As a geographer there is much that is wanting in the methods of this most enterprising traveller, who at least pioneered the way to High Asia from British India but who never made geographical exploration a primary object of his labours. He was true to the last to his trade as a student of agriculture, and it is in this particular, rather than in the regions of geography or history, that the value of his studies chiefly lies. He was the first to point out the general character of that disastrous road to Kabul which has cost England so dear, and he is still, with Burnes and Lord and Wood, our chief authority for the general characteristics of Badakshan and of the Oxus valley east of Balkh. He did not, however, touch the Oxus east of Khwaja Salar, and consequently did not see or appreciate the great spread of splendid pastoral country which lies between the pestilential marsh lands of Kunduz and the river.

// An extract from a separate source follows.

DFT results

When P42/mnm TaO2(100) on Pm-3m CsPbCl3(110) is calculated with r2SCAN+rVV10 (remark: this method failed a lab check: work of separation), the W_sep is 0.705 J/m2. When R-3c Al2O3(01-12) on Pnma YAlO3(110) is calculated with r2SCAN+rVV10, the W_sep is 2.30 J/m2, the minimum interfacial distance is 1.77 Å and the interfacial dipole shift is 1.04 eV.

One would be apt to gather a pessimistic idea of lower Badakshan from the pages of Moorcroft's story, which are undoubtedly tinted strongly with the gloomy and grey colouring of his own unhappy experiences. Of Balkh he has very little to say; he noted no antiquities about Balkh, but he calls attention to the wide spaces covered with ruins which are to be found at intervals scattered over the plains between Balkh and the Oxus. It is a little difficult to follow his exact route across the Oxus plains by the light of modern maps, but his Feruckabad is probably our Feruk, and I gather that his Akbarabad is Akcha or Akchaabad. The condition of Balkh, of Akcha, and of the ruin-studded plains of the Oxus were evidently much the same in 1824 as they were in 1884. Khwaja Salar (where Moorcroft crossed the Oxus in ferry-boats drawn by horses) has since become historical. It was accepted in the Anglo-Russian protocols defining the Afghan boundary as an important point in the Russo-Afghan boundary delimitation, but it was not to be found. Moorcroft gives a very good reason for its disappearance, by stating that the place was razed to the ground just the day before he arrived there. Since then the ruins of the old village have been devoured by the shifting Oxus, and nothing but a ziarat at some distance from the river remains as a record of the distinguished saint who gave it its name.